Extract to read:
--- START ---

From   Partho Sarkar <partho.ss+lists@gmail.com>
To   statalist@hsphsun2.harvard.edu
Subject   Re: st: how can i make my loop run faster?
Date   Tue, 20 Sep 2011 10:03:04 +0530

I guess Stefano might have solved his problem by now, but just to
complete this, here is a post by  Brian R. Landy from an older thread
which gives the complete code for -rolling-, including merging the
results files.

http://www.stata.com/statalist/archive/2009-09/msg01239.html

The thread also points out the speed problems with rolling for panel data.

P.Sarkar

On Mon, Sep 19, 2011 at 10:18 PM, Partho Sarkar
<partho.ss+lists@gmail.com> wrote:
> Sorry, I made a mistake in that post. -rolling- will only work on one
> panel at a time, So you could do :
>
> levelsof firm==`z', local(firms)
> foreach j of local firms {
> rolling _b if firm=`j',w(20)  saving(tryroll`j'): regress y x
> }
>
> Partho
>
> On Mon, Sep 19, 2011 at 10:02 PM, Partho Sarkar
> <partho.ss+lists@gmail.com> wrote:
>> I think the  -rolling- time series command can help do this.  E.g.
>> once you a) tsset the panel as before, and b) sort the dataset by
>> -sort panelvar datevar-
>>
>> rolling _b,w(20)  saving(tryroll): regress y x
>>
>> would divide up your entire time span into overlapping windows of
>> width 20, run a regression for each panel in each window, and save the
>> panel ids, the start & end of each window, and the regression
>> coefficients, in a Stata data file called "tryroll".
>>
>> See -help rolling- and the manual entry for details & examples.  Given
>> your special requirements, you will probably have to do this in 2 or
>> more steps, and manipulate the results further to get exactly what you
>> want.
>>
>> Partho
>>
>> On Mon, Sep 19, 2011 at 8:20 PM, Stefano Rossi <sr525@cornell.edu> wrote:
>>> Partho,
>>>
>>> Many thanks for this, it is very helpful.
>>>
>>> This raises one question, though: a crucial part of my procedure is that I need to run regressions only on 12 observations for each firm-period pair; that is, if a firm i has data back to period t=-50, say, I still have to run the regression only on the 12 observations from -1 to -12, ignoring all others.  This worked well with my loop, but I do not see readily how to do this with statsby.  Can you please advise?
>>>
>>> Best,
>>>
>>> Stefano
>>>
>>>
>>>
>>> -----Original Message-----
>>> From: owner-statalist@hsphsun2.harvard.edu [mailto:owner-statalist@hsphsun2.harvard.edu] On Behalf Of Partho Sarkar
>>> Sent: Monday, September 19, 2011 1:06 AM
>>> To: statalist@hsphsun2.harvard.edu
>>> Subject: Re: st: how can i make my loop run faster?

--- END ---

What to produce:
According to the email thread on making a loop run faster, on how many observations for each firm-period pair does Stefano need to run regressions?

Record excerpts:
--- START ---

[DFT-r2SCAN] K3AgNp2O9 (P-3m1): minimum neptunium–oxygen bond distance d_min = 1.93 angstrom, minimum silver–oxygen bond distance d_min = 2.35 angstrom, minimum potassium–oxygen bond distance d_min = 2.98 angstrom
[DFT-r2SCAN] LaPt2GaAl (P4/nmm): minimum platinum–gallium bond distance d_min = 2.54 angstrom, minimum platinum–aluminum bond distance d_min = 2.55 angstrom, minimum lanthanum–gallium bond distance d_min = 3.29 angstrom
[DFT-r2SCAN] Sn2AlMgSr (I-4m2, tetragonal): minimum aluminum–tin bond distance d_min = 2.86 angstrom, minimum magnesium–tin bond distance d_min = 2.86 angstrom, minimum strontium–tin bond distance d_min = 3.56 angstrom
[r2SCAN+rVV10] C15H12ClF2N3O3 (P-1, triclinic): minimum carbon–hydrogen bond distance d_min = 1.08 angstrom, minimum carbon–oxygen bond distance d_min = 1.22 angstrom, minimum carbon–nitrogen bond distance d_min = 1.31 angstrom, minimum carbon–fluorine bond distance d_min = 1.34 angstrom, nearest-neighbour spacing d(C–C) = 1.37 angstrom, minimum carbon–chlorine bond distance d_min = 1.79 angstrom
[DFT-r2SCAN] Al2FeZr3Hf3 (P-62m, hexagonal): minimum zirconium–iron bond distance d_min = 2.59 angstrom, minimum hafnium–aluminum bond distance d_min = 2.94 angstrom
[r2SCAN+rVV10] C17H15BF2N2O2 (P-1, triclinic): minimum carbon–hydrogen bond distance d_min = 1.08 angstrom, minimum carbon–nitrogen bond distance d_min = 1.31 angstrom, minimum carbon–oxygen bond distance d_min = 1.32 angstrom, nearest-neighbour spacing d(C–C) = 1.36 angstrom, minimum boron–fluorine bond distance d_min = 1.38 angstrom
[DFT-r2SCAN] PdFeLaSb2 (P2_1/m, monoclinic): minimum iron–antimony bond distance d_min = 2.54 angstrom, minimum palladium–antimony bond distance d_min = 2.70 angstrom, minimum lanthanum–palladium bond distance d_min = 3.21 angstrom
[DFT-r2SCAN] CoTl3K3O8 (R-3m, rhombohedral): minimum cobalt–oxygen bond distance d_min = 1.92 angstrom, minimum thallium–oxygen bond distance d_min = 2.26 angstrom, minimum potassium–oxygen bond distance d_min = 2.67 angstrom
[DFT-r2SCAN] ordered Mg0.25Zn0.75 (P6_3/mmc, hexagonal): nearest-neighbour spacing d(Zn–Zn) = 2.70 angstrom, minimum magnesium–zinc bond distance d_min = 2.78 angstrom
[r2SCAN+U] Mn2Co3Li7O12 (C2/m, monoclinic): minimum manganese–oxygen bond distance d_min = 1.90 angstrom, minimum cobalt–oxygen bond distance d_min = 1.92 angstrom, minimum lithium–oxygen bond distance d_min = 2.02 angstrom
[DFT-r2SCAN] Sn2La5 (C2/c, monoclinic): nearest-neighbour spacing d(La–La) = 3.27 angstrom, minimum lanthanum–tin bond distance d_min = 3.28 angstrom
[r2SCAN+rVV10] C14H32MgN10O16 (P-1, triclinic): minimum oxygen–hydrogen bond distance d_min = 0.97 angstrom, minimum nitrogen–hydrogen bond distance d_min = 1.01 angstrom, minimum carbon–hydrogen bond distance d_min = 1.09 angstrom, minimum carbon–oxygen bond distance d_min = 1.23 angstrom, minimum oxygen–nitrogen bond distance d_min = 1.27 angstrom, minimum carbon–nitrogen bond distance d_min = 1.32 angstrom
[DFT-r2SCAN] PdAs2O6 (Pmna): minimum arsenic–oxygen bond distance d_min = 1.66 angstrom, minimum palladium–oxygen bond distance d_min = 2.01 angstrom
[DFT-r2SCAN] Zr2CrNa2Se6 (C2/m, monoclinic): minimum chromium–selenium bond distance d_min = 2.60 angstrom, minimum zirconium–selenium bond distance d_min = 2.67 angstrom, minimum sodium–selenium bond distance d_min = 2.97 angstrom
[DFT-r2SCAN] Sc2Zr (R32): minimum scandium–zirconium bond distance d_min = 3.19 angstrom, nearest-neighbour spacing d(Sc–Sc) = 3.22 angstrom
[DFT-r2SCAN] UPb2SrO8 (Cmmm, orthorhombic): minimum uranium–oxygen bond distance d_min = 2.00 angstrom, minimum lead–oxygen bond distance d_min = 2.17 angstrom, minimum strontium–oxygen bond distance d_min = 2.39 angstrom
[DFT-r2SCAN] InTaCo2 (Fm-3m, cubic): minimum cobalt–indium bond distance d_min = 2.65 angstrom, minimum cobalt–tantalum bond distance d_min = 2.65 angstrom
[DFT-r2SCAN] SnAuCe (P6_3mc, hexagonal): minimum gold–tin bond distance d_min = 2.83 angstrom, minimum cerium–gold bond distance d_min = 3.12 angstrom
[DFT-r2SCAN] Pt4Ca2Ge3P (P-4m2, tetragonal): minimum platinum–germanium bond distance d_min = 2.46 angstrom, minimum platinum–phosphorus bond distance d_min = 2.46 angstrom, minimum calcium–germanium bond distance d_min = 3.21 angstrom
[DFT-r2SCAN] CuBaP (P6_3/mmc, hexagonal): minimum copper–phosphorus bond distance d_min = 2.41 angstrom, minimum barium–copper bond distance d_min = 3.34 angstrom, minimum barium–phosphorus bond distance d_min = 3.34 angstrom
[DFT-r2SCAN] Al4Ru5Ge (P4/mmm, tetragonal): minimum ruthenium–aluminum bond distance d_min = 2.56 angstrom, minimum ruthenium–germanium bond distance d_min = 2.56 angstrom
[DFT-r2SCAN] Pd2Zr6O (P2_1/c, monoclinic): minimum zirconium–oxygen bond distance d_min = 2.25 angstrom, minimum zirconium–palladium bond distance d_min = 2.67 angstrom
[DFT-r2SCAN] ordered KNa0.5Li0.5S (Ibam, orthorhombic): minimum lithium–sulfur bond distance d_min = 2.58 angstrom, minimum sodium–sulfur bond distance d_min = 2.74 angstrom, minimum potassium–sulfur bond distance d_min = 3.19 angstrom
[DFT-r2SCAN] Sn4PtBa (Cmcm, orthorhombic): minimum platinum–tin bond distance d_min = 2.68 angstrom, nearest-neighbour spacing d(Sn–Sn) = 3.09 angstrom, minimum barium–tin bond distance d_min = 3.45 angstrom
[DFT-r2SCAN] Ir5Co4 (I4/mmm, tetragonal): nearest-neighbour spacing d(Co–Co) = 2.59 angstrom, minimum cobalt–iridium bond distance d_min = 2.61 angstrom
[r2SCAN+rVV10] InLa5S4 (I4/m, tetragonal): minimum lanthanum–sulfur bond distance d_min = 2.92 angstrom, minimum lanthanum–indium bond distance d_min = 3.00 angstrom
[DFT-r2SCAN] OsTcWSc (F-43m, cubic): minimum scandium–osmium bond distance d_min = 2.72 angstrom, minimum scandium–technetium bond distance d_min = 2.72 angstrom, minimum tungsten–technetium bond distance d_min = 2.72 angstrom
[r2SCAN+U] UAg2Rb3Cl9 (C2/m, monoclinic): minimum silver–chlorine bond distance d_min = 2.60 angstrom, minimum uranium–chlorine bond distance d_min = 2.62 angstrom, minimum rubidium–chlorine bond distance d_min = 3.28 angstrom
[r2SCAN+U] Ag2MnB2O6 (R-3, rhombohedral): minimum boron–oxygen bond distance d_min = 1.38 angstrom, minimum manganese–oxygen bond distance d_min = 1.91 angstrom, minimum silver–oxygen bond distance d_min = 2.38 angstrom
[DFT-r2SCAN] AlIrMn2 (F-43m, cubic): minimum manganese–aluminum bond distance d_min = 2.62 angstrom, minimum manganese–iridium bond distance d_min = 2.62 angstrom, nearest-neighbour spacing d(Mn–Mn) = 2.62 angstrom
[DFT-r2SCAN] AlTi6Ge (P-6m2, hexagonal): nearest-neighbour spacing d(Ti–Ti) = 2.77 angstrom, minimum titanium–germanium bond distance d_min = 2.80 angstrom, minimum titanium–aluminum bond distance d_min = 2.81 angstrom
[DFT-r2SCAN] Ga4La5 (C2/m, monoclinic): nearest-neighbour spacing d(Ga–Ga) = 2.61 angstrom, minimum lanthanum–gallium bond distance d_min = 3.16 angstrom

--- END ---

Response area:
Only 12 observations, from -1 to -12.